• [What you have to do]
Below are the records; collect from them each line containing the string "cell".
[Dataset entries Boundary: Start]
80
Lattice="7.5168 1.5199 -5.6385 -6.1282 7.5993 -0.0024 4.7396 7.5993 5.6432" pbc="T T T"
O 3.414 6.109 -5.286
Ga 5.239 3.055 -4.583
Ga 5.318 6.055 -4.629
O 7.135 3.089 -4.381
O 1.026 7.55 -4.357
Ga 1.957 9.123 -4.353
Ga 8.214 4.527 -3.961
Ga 2.117 6.112 -3.937
O 5.1 7.567 -3.497
O 4.955 1.521 -3.43
O 4.9 4.571 -3.432
As 3.077 9.149 -2.368
O 2.58 3.024 -2.208
O 2.569 6.028 -2.154
O 8.674 7.63 -2.195
O 2.531 12.272 -2.196
Ga 5.377 4.597 -1.66
Ga -0.67 6.075 -1.676
Ga 5.33 7.625 -1.66
Ga -0.676 9.132 -1.666
Ga 5.42 10.642 -1.605
Ga 5.392 13.686 -1.623
O 0.299 4.539 -1.374
O 6.371 6.114 -1.356
O 0.339 7.606 -1.404
O 0.263 10.682 -1.372
O 6.404 12.172 -1.355
O 6.4 9.11 -1.346
Ga 2.23 1.494 -1.111
Ga 2.196 4.502 -1.014
Ga 8.285 6.136 -1.033
Ga 8.302 9.131 -1.035
Ga 2.159 10.779 -0.973
Ga 2.189 7.462 -0.861
O -2.017 6.069 -0.401
O -2.013 9.11 -0.365
O 4.071 4.535 -0.323
O 10.188 9.126 -0.343
O 4.048 13.692 -0.341
O 4.118 7.517 -0.212
O 4.153 10.715 -0.223
O -4.062 7.585 0.177
O 2.036 2.983 0.363
O 2.003 6.008 0.417
O 8.133 7.616 0.353
O 2.019 9.109 0.396
O 8.121 10.645 0.365
O 2.008 12.194 0.38
Ga -2.184 7.576 0.977
Ga -2.213 10.626 1.043
Ga 3.911 6.046 1.118
Ga 3.896 9.131 1.09
Ga 3.929 12.181 1.085
Ga 3.865 15.191 1.051
O -0.297 4.513 1.337
O -0.284 7.594 1.328
O 5.811 6.061 1.418
O 5.798 9.132 1.407
O -0.312 10.622 1.382
O 5.837 12.199 1.432
Ga 6.783 7.601 1.63
Ga 0.631 6.046 1.699
Ga 0.684 9.107 1.696
Ga 6.791 10.655 1.676
Ga 0.673 12.144 1.675
O 3.552 4.526 2.236
O 3.498 7.597 2.233
O -2.534 9.087 2.213
O 3.523 10.652 2.246
O 3.535 13.682 2.22
O 1.163 12.141 3.434
O 1.212 15.192 3.361
O 1.138 9.127 3.463
Ga 3.997 7.602 3.978
Ga 4.019 10.626 4.008
O 5.035 9.104 4.249
O -1.107 13.691 4.247
Ga 0.834 13.678 4.522
Ga 0.783 10.654 4.61
O 2.66 10.646 5.284

A periodic cell (AsGa32O47, charge +2, atomic moments summing to 0.7 μB), relaxed in r2SCAN:
80
Lattice="7.5168 1.5199 -5.6385 -6.1282 7.5993 -0.0024 4.7396 7.5993 5.6432" pbc="T T T"
O 3.42 6.121 -5.298
Ga 5.233 3.06 -4.578
Ga 5.296 6.055 -4.624
Ga 1.907 9.148 -4.526
O 7.124 3.119 -4.35
O 1.033 7.576 -4.313
Ga 8.203 4.563 -3.957
Ga 2.12 6.123 -3.956
O 4.938 1.53 -3.413
O 4.883 4.579 -3.428
O 4.96 7.604 -3.449
O 4.673 10.321 -3.188
As 3.182 9.346 -2.605
O 2.601 3.028 -2.194
O 2.551 6.113 -2.16
O 8.726 7.615 -2.186
O 2.557 12.196 -2.179
Ga 5.432 4.571 -1.688
Ga -0.632 6.076 -1.667
Ga -0.681 9.129 -1.659
Ga 5.429 7.578 -1.646
Ga 5.401 13.69 -1.634
Ga 5.506 10.634 -1.463
O 6.43 6.077 -1.363
O 0.364 7.63 -1.391
O 0.313 10.65 -1.372
O 6.431 12.175 -1.396
O 0.313 4.531 -1.35
O 6.445 9.086 -1.344
Ga 2.231 1.487 -1.14
Ga 2.198 4.528 -1.056
Ga 8.34 6.118 -1.026
Ga 8.353 9.126 -1.029
Ga 2.171 10.781 -0.875
Ga 2.177 7.462 -0.823
O 4.088 4.574 -0.374
O -1.988 6.061 -0.388
O 4.089 7.578 -0.315
O -1.997 9.12 -0.284
O 10.223 9.127 -0.332
O 4.075 13.66 -0.33
O 4.125 10.695 -0.227
O -4.038 7.582 0.129
O 8.16 7.602 0.344
O 2.026 9.119 0.33
O 2.052 2.986 0.39
O 2.016 6.013 0.421
O 8.133 10.642 0.352
O 2.011 12.184 0.42
Ga -2.148 7.521 0.92
Ga -2.204 10.717 0.933
Ga 3.928 6.063 1.089
Ga 3.932 9.142 1.093
Ga 3.954 12.183 1.127
Ga 3.874 15.194 1.068
O -0.325 4.553 1.399
O 5.81 6.076 1.383
O -0.298 7.6 1.387
O 5.825 9.133 1.395
O -0.355 10.594 1.409
O 5.863 12.193 1.427
Ga 6.813 7.601 1.62
Ga 0.664 6.057 1.72
Ga 0.711 9.109 1.688
Ga 6.826 10.654 1.684
Ga 0.638 12.143 1.683
O 3.569 4.515 2.212
O 3.497 7.604 2.183
O 3.567 13.689 2.237
O 3.545 10.642 2.252
O 1.256 15.192 3.344
O 1.176 9.122 3.449
O 1.172 12.14 3.422
Ga 3.977 7.595 3.935
Ga 4.031 10.614 4.019
O -1.109 13.699 4.242
O 5.035 9.08 4.271
Ga 0.842 13.675 4.489
Ga 0.817 10.653 4.601
O 2.672 10.655 5.29

A periodic cell (AsGa32O47, charge +5), relaxed in r2SCAN:
80
Lattice="7.5168 1.5199 -5.6385 -6.1282 7.5993 -0.0024 4.7396 7.5993 5.6432" pbc="T T T"
O 3.413 6.176 -5.265
Ga 1.373 9.145 -5.247
Ga 5.312 6.045 -4.646
Ga 5.208 3.115 -4.469
O 7.121 3.024 -4.181
O 1.015 7.681 -4.153
Ga 8.148 4.528 -3.955
Ga 2.03 6.15 -3.975
O 4.826 1.536 -3.405
O 4.862 4.665 -3.39
O 4.85 7.86 -3.367
As 3.528 9.132 -3.301
O 2.554 3.039 -2.204
O 2.486 6.125 -2.183
O 2.578 12.14 -2.185
O 8.878 7.626 -2.1
Ga 5.447 4.592 -1.66
Ga -0.657 9.139 -1.711
Ga -0.65 6.002 -1.647
Ga 5.528 7.601 -1.554
Ga 5.404 13.711 -1.592
Ga 5.518 10.681 -1.547
O 6.483 6.088 -1.363
O 6.483 9.141 -1.361
O 0.315 10.657 -1.403
O 6.462 12.203 -1.396
O 0.279 4.462 -1.33
O 0.25 7.588 -1.292
Ga 2.219 1.579 -1.076
Ga 2.185 4.535 -1.07
Ga 8.391 6.1 -0.988
Ga 8.347 9.129 -0.948
Ga 2.123 10.819 -0.875
Ga 2.095 7.434 -0.846
O 4.104 4.548 -0.358
O 4.051 7.626 -0.45
O 4.063 10.609 -0.407
O -2.007 6.087 -0.306
O -2 9.125 -0.327
O 10.323 9.127 -0.28
O 4.095 13.647 -0.267
O 2.022 9.139 0.183
O 2.036 2.965 0.394
O 2.037 5.958 0.383
O 8.159 7.613 0.405
O 8.151 10.654 0.367
O 2.015 12.188 0.443
O -4.206 7.614 0.567
Ga -1.733 7.614 0.78
Ga 3.976 9.139 0.936
Ga 3.956 6.019 1.002
Ga -2.197 10.695 1.005
Ga 3.921 12.164 1.142
Ga 3.843 15.151 1.174
O 5.811 6.104 1.44
O 5.831 9.107 1.414
O -0.304 10.557 1.419
O 5.825 12.185 1.383
O -0.336 4.596 1.486
O -0.075 7.582 1.494
Ga 6.843 7.606 1.742
Ga 0.878 9.151 1.716
Ga 6.799 10.657 1.666
Ga 0.623 12.145 1.702
Ga 0.825 5.995 1.8
O 3.407 7.601 1.981
O 3.603 4.542 2.243
O 3.563 10.57 2.199
O -2.655 8.879 2.271
O 3.495 13.648 2.287
O 1.173 12.137 3.449
O 1.336 9.095 3.49
O 1.152 15.193 3.556
Ga 3.729 7.573 3.711
Ga 4.005 10.549 3.996
O 4.944 8.939 4.386
O -1.194 13.824 4.387
Ga 0.839 10.624 4.614
Ga 0.82 13.608 4.552
O 2.69 10.659 5.328

A periodic cell (AsGa32O47, charge +4, atomic moments summing to 0.7 μB), relaxed in r2SCAN:
80
Lattice="7.5168 1.5199 -5.6385 -6.1282 7.5993 -0.0024 4.7396 7.5993 5.6432" pbc="T T T"
O 3.479 6.091 -5.295
Ga 1.555 9.232 -5.336
Ga 5.374 5.977 -4.724
Ga 5.257 3.076 -4.491
O 7.176 3.033 -4.224
O 1.691 7.854 -3.954
Ga 8.232 4.512 -3.934
Ga 2.231 6.017 -3.92
O 4.96 1.509 -3.395
O 4.881 4.626 -3.418
O 4.539 7.893 -3.278
As 2.938 8.777 -2.98
O 2.538 3.003 -2.225
O 2.579 12.183 -2.152
O 2.558 5.99 -2.124
O 8.809 7.669 -2.133
Ga 5.413 4.59 -1.655
Ga -0.618 9.129 -1.652
Ga 5.428 10.712 -1.671
Ga -0.645 6.046 -1.586
Ga 5.43 7.615 -1.579
Ga 5.443 13.715 -1.579
O 6.429 6.117 -1.4
O 6.38 9.154 -1.393
O 0.344 10.678 -1.428
O 6.456 12.192 -1.355
O 0.269 4.48 -1.327
O 0.331 7.59 -1.336
Ga 2.325 1.499 -1.119
Ga 2.175 4.462 -1.007
Ga 8.355 6.129 -1.038
Ga 8.225 9.15 -1.008
Ga 2.148 7.429 -0.854
Ga 2.127 10.844 -0.832
O 4.056 7.591 -0.357
O -1.963 9.138 -0.361
O 4.049 10.639 -0.405
O 4.104 4.525 -0.324
O 4.112 13.731 -0.256
O -1.981 6.087 -0.242
O 10.415 9.047 -0.193
O -4.064 7.65 0.21
O 8.088 7.64 0.347
O 2.001 9.159 0.254
O 2.034 2.995 0.364
O 2.002 5.976 0.405
O 8.176 10.596 0.361
O 2.038 12.264 0.446
Ga 3.917 6.002 1.02
Ga -2.101 7.69 0.962
Ga 3.917 9.158 0.964
Ga -2.191 10.659 1.081
Ga 3.963 12.202 1.12
Ga 3.707 15.195 1.119
O 5.78 6.08 1.417
O 5.785 9.127 1.37
O -0.264 10.62 1.392
O 5.869 12.193 1.367
O -0.329 4.553 1.496
O -0.268 7.573 1.453
Ga 6.804 10.631 1.646
Ga 6.749 7.604 1.673
Ga 0.743 9.109 1.689
Ga 0.657 12.173 1.713
Ga 0.72 6.046 1.753
O 3.397 7.6 2.017
O -2.555 9.122 2.192
O 3.576 10.632 2.187
O 3.586 4.569 2.279
O 3.668 13.719 2.275
O 1.257 15.171 3.38
O 1.271 9.082 3.466
O 1.199 12.18 3.461
Ga 3.704 7.533 3.738
Ga 4.045 10.552 3.965
O 4.934 8.926 4.297
O -1.17 13.816 4.415
Ga 0.841 10.636 4.582
Ga 0.884 13.691 4.566
O 2.713 10.587 5.282

A periodic cell (AsGa32O47, charge -1), relaxed in r2SCAN:
80
Lattice="7.5168 1.5199 -5.6385 -6.1282 7.5993 -0.0024 4.7396 7.5993 5.6432" pbc="T T T"
O 3.436 5.967 -5.281
Ga 5.234 3.069 -4.599
Ga 5.335 6.068 -4.613
O 7.062 3.136 -4.157
O 0.919 7.47 -4.152
Ga 2.126 6.088 -3.987
Ga 1.64 9.1 -3.696
O 5.024 1.514 -3.44
O 4.862 4.582 -3.431
O 5.116 7.516 -3.375
O 2.611 3.08 -2.249
O 2.573 6.111 -2.199
O 8.71 7.581 -2.224
O 2.615 12.127 -2.23
O 2.487 9.115 -2.072
Ga 5.428 4.561 -1.694
Ga -0.68 6.073 -1.713
Ga 5.457 7.566 -1.603
Ga -0.696 9.138 -1.646
Ga 5.453 10.638 -1.613
O 0.331 4.559 -1.437
O 6.462 6.045 -1.352
O 0.291 7.602 -1.383
O 6.442 9.104 -1.357
O 0.318 10.66 -1.393
O 6.422 12.172 -1.329
Ga 2.228 1.581 -1.157
Ga 2.227 4.584 -1.054
Ga 8.352 6.048 -1.096
Ga 8.353 9.101 -1.073
Ga 2.195 7.586 -0.977
Ga 2.21 10.662 -0.999
O 4.116 4.604 -0.372
O -1.941 5.961 -0.384
O 10.225 9.11 -0.354
O -1.961 9.241 -0.366
O 4.076 13.656 -0.375
O 4.104 7.606 -0.328
O 4.102 10.637 -0.336
O 2.06 3.157 0.332
O 2.041 6.1 0.347
O 8.156 7.6 0.304
O 2.043 12.16 0.321
O 2.036 9.128 0.407
O 8.144 10.602 0.352
As -4.234 7.6 0.475
Ga -2.18 10.652 1.011
Ga 3.929 12.164 1.038
Ga 3.838 15.153 1.033
Ga 3.928 6.085 1.058
Ga 3.901 9.126 1.082
Ga -2.082 7.59 1.165
O 5.812 9.139 1.348
O -0.263 4.516 1.365
O 5.839 6.09 1.351
O -0.222 7.596 1.375
O -0.262 10.677 1.361
O 5.822 12.172 1.39
Ga 0.751 2.998 1.627
Ga 0.711 6.037 1.648
Ga 6.817 7.621 1.603
Ga 6.806 10.654 1.649
Ga 0.728 12.187 1.634
Ga 0.699 9.151 1.685
O 3.547 4.553 2.17
O 3.549 7.599 2.207
O 3.517 10.67 2.186
O 3.454 13.635 2.193
O -2.394 9.199 2.255
O 1.298 15.223 3.298
O 1.189 12.119 3.404
O 1.162 9.124 3.454
Ga -2.123 12.134 3.938
Ga 4.063 7.604 3.989
Ga 3.998 10.682 3.958
O 4.998 9.177 4.116
O -1.128 13.636 4.127
Ga 0.864 13.636 4.479
Ga 0.801 10.638 4.611
O 2.693 10.618 5.279

A periodic cell (AsGa32O47, charge +1), relaxed in r2SCAN:
80
Lattice="7.5168 1.5199 -5.6385 -6.1282 7.5993 -0.0024 4.7396 7.5993 5.6432" pbc="T T T"
O 3.491 5.991 -5.307
Ga 5.253 3.114 -4.687
Ga 5.367 6.059 -4.615
O 1.469 7.862 -4.382
O 7.087 3.095 -4.241
Ga 8.243 4.49 -3.983
Ga 2.23 6.154 -3.972
O 5.184 1.462 -3.461
O 4.872 4.559 -3.453
O 5.1 7.472 -3.347
Ga 1.045 9.238 -3.102
O 2.649 3.042 -2.216
O 2.549 6.145 -2.178
O 8.687 7.568 -2.216
O 2.556 12.088 -2.196
O 2.554 9.154 -2.072
Ga 5.413 4.473 -1.708
Ga -0.609 6.105 -1.693
Ga 5.484 7.513 -1.571
Ga -1.074 9.017 -1.588
Ga 5.474 10.625 -1.591
O 0.301 7.723 -1.525
O 0.21 10.452 -1.507
O 0.347 4.566 -1.427
O 6.437 9.076 -1.362
O 6.446 12.17 -1.37
O 6.438 5.961 -1.333
Ga 2.035 1.59 -1.123
Ga 8.333 6.036 -1.092
Ga 8.329 9.101 -1.081
Ga 2.239 4.588 -1.048
Ga 2.255 7.622 -0.949
Ga 2.265 10.65 -0.919
O 4.109 4.545 -0.368
O -1.917 6.048 -0.38
O 10.226 9.09 -0.376
O 4.123 13.686 -0.393
O 4.13 7.603 -0.308
O 4.15 10.662 -0.299
O -2.229 9.028 -0.222
O 2.014 3.094 0.326
O 2.039 6.106 0.338
O 8.161 7.585 0.316
O 2.062 12.169 0.348
O 2.054 9.146 0.427
O 8.163 10.585 0.351
As -4.49 7.494 0.613
Ga 3.891 15.177 0.889
Ga 4.003 12.192 1.035
Ga 3.941 6.083 1.051
Ga 3.944 9.139 1.111
Ga -2.242 10.627 1.064
Ga -2.14 7.523 1.257
O -0.245 7.587 1.335
O -0.297 10.653 1.298
O -0.254 4.506 1.366
O 5.848 6.109 1.38
O 5.847 9.163 1.387
O 5.907 12.25 1.383
Ga 0.714 6.037 1.649
Ga 6.844 7.635 1.637
Ga 0.693 12.171 1.622
Ga 0.684 9.138 1.68
Ga 6.841 10.694 1.665
O 3.725 13.751 2.146
O 3.519 4.55 2.166
O 3.527 7.598 2.19
O 3.545 10.716 2.171
O -2.443 9.144 2.278
O 1.165 9.127 3.445
O 1.227 12.162 3.383
O 1.363 15.307 3.351
Ga 4.041 7.578 3.949
Ga 3.984 10.72 3.932
Ga -2.077 12.141 3.914
O 4.934 9.178 4.092
O -1.091 13.651 4.1
Ga 0.915 13.677 4.491
Ga 0.812 10.661 4.578
O 2.699 10.642 5.253

A periodic cell (AsGa32O47, charge +1, atomic moments summing to 1.4 μB), relaxed in r2SCAN:
80
Lattice="7.5168 1.5199 -5.6385 -6.1282 7.5993 -0.0024 4.7396 7.5993 5.6432" pbc="T T T"
O 3.443 6.074 -5.317
Ga 5.239 3.121 -4.65
Ga 5.339 6.087 -4.616
O 7.077 3.172 -4.273
O 0.943 7.439 -4.244
Ga 2.138 6.078 -3.979
Ga 1.241 9.111 -3.497
O 5.252 1.515 -3.414
O 4.866 4.607 -3.449
O 5.038 7.604 -3.446
O 2.649 3.071 -2.255
O 2.588 6.109 -2.199
O 8.721 7.583 -2.202
O 2.588 12.123 -2.231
[Dataset entries Boundary: End]
• [Result below]
A periodic cell (AsGa32O47, charge +2, atomic moments summing to 0.7 μB), relaxed in r2SCAN:
A periodic cell (AsGa32O47, charge +5), relaxed in r2SCAN:
A periodic cell (AsGa32O47, charge +4, atomic moments summing to 0.7 μB), relaxed in r2SCAN:
A periodic cell (AsGa32O47, charge -1), relaxed in r2SCAN:
A periodic cell (AsGa32O47, charge +1), relaxed in r2SCAN:
A periodic cell (AsGa32O47, charge +1, atomic moments summing to 1.4 μB), relaxed in r2SCAN:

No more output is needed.